CS 3723
 Programming Languages 
  Finite Automata  


Languages: Start with a finite set of symbols called an alphabet, such as {0, 1}, or {a, b, c, d}, or the set of all Ascii characters. A finite string of these symbols is called a sentence. A language is a set of sentences. Thus a language is just some set of strings of symbols. For example, the set E of all strings of 0s and 1s with an even number of 1s is a language. (E = even parity bit-strings.)

Notice that everything is finite except for the language, where in the interesting cases there are infinitely many sentences, as with the example above. We want to give finite descriptions of languages, including infinite languages. Consider another example: the set L of all strings of as and bs that end with "abb". The previous (English) sentence is an informal finite description. It would (of course) be impossible to list the elements of this language, but we could start: L = {abb, aabb, babb, aaabb, ababb, baabb, bbabb, aaaabb, aababb, ...}. The language L can be described or generated by the regular expression (a|b)*abb.
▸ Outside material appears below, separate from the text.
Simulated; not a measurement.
{"formula": "YScO2Se", "space_group": "P2_1/m", "property": "Seebeck coefficient against doping and temperature", "of": {"carriers": "holes"}, "method": {"name": "Boltzmann equation at a constant relaxation time, on r²SCAN's bands with spin–orbit coupling", "program": "The DFT code and BoltzTraP2 26.3.1", "known_error": "In our only tests with gaps over 1 eV in r²SCAN, on three oxides and TiCoSb, whose gaps reach 2.2 eV, it fell short of all 14 measured coefficients, typically by a third."}, "notes": ["BoltzTraP2 interpolated the bands from 496 k-points that symmetry leaves distinct, and misses further points near the edges by about 2 meV.", "Each mass is that of one parabolic band with as many holes and the same conductivity or Seebeck coefficient.", "While one sign of carrier conducts, the coefficient depends on how the relaxation time changes with energy, and not on its length. The second set of values has scattering in proportion to the density of states, which in doped crystals missed measurements by more, nearly always falling short, and sometimes had the wrong sign.", "The highest power factor is sought among the dopings of 10¹⁷ to 10²¹ per cm³ that give the coefficient the carriers' own sign, and leave the Fermi level within 0.5 eV of the gap.", "Doping only moves the Fermi level in the static crystal's bands, which is crude at 10²¹ per cm³. Phonon drag and polarons are left out, and whether the crystal can be so doped or so heated isn't calculated.", "The remaining notes are on the crystal's structure and ground state.", "The gap in r²SCAN is typically 20 to 30% too narrow, by our tests."], "caution": "Some of these results are doubtful; see the notes after them.", "values": {"net_doping_per_cm3": [1e+18, 1e+19, 1e+20, 1e+21], "seebeck_coefficient_microvolt_per_K": {"300 K": [555, 358, 175, 43], "600 K": [645, 447, 253, 80], "900 K": [691, 493, 296, 113]}, "seebeck_coefficient_with_scattering_by_density_of_states_microvolt_per_K": {"300 K": [494, 298, 124, 40], "600 K": [594, 396, 207, 63], "900 K": [648, 450, 256, 83]}, "seebeck_coefficient_by_axis_microvolt_per_K": {"best conducting": {"300 K": [557, 360, 177, 46], "600 K": [649, 451, 257, 84], "900 K": [695, 497, 300, 116]}, "second": {"300 K": [544, 347, 162, 25], "600 K": [623, 425, 230, 51], "900 K": [664, 465, 268, 87]}, "third": {"300 K": [554, 357, 169, 12], "600 K": [623, 424, 228, 46], "900 K": [668, 470, 274, 105]}}, "conductivity_over_relaxation_time_1e18_per_ohm_m_s": {"300 K": [0.036, 0.36, 3.5, 28], "600 K": [0.032, 0.32, 3.1, 26], "900 K": [0.029, 0.29, 2.8, 24]}, "conductivity_over_relaxation_time_by_axis_1e18_per_ohm_m_s": {"best conducting": {"300 K": [0.09, 0.9, 8.7, 73], "600 K": [0.081, 0.81, 8.0, 69], "900 K": [0.075, 0.75, 7.4, 65]}, "second": {"300 K": [0.015, 0.15, 1.4, 7.9], "600 K": [0.012, 0.11, 1.1, 7.0], "900 K": [0.0092, 0.092, 0.88, 6.2]}, "third": {"300 K": [0.0032, 0.032, 0.31, 1.7], "600 K": [0.0026, 0.026, 0.25, 1.5], "900 K": [0.0021, 0.021, 0.2, 1.4]}}, "fermi_level_below_the_valence_band_top_eV": {"300 K": [-0.1, -0.04, 0.03, 0.19], "600 K": [-0.26, -0.14, -0.01, 0.19], "900 K": [-0.44, -0.26, -0.08, 0.17]}, "conductivity_mass_in_electron_masses": {"300 K": [0.78, 0.79, 0.82, 1.0], "600 K": [0.88, 0.89, 0.91, 1.1], "900 K": [0.98, 0.98, 1.0, 1.2]}, "seebeck_mass_in_electron_masses": {"300 K": [1.6, 1.6, 1.7, 1.4], "600 K": [1.6, 1.6, 1.6, 1.4], "900 K": [1.5, 1.5, 1.5, 1.4]}, "highest_power_factor_over_relaxation_time_1e10_W_per_m_K2_s": {"300 K": 11, "600 K": 25, "900 K": 36}, "doping_at_that_power_factor_per_cm3": {"300 K": 2e+20, "600 K": 3e+20, "900 K": 5e+20}, "seebeck_coefficient_at_that_power_factor_microvolt_per_K": {"300 K": 131, "600 K": 162, "900 K": 170}, "gap_of_these_bands_eV": 2.67}, "structure": {"cell": {"a": 6.378, "b": 3.935, "c": 7.322, "beta": 110.66}, "sites": [["Y", "2e", 0.1879, 0.25, 0.4343], ["Sc", "2e", 0.1562, 0.25, 0.9269], ["O", "2e", 0.9691, 0.25, 0.1038], ["O", "2e", 0.9861, 0.25, 0.6333], ["Se", "2e", 0.5328, 0.25, 0.2551]], "relaxed_in": "r²SCAN", "starting_structure": "a calculated one from the Alexandria database"}, "ground_state": {"method": "r²SCAN", "program": "dft", "energy_above_hull_meV_per_atom": 5, "magnetic_order": "none"}, "notes_on_the_results": {"notes": ["The bands have a gap of 2.67 eV, against a gap of 2.70 eV without spin–orbit coupling.", "Within 0.3 eV of their top, the valence bands have maxima at Γ (one valley).", "The values without an axis are for grains of all orientations side by side. In so low a symmetry the axes are the conductivity's principal ones, which are found anew at each doping and temperature. It can conduct under 5% as well along the third as it does at best, so the coefficient there is of little use."]}, "run_times": {"this_property": ["r²SCAN+SOC single point with band energies, 3 runs (10 atoms, 54 k-points): from 15 s (bands at 64 k-points) to 34 s (bands at 218 k-points) on 16 vCPUs (AMD EPYC), summing to 79 s.", "BoltzTraP2, band interpolation and Boltzmann transport (10 atoms, 10 bands, 496 irreducible k-points): 7 s on 4 vCPUs (AMD EPYC).", "BoltzTraP2, band interpolation and search for valleys (10 atoms, 10 bands, 496 irreducible k-points): 4 s on 4 vCPUs (AMD EPYC).", "Together these used 22 vCPU-minutes."]}}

If Σ denotes the alphabet, then (using regular expression notation), Σ* denotes the set of all finite strings of symbols from the alphabet. This includes the empty string "", which is denoted by the lower-case Greek letter epsilon = ε. Thus any subset of Σ* is a language. (In particular, the sets Σ* of all finite strings, and the empty set Ø of no strings are languages.)


Finite Automata (FA) (singular: "finite automaton"): These are also called Finite State Machines (FSM).

An FA consists of a finite set of states and finite set of transitions from state to state that occur as input symbols for the alphabet are processed. A transition can go from a state to itself. One state (never more than one) must be designated the start state or initial state. Any number of states (but at least one) must be designated the terminal states or final states or accepting states. Here is a diagram of an FA:


NFA for (a|b)*abb

Here the alphabet is {a, b} and the set of states is {0, 1, 2, 3}. The start state is 0, denoted by an initial arrow. There is only one terminal state, 3, denoted by a double circle around it.

  • NFAs. The particular FA above is called a Non-Deterministic Finite Automaton (NFA).

    This NFA is said to recognize the language L above.

    In order to recognize strings from L with the NFA above, we process an input string character-at-a-time, starting with the 0th character. Start with the start state 0. For each character processed, follow a path labeled with that character. If we can manage (somehow) to end up in the terminal state 3 just as we finish all the characters in the string, we accept the string as belonging to L. Otherwise we reject the string.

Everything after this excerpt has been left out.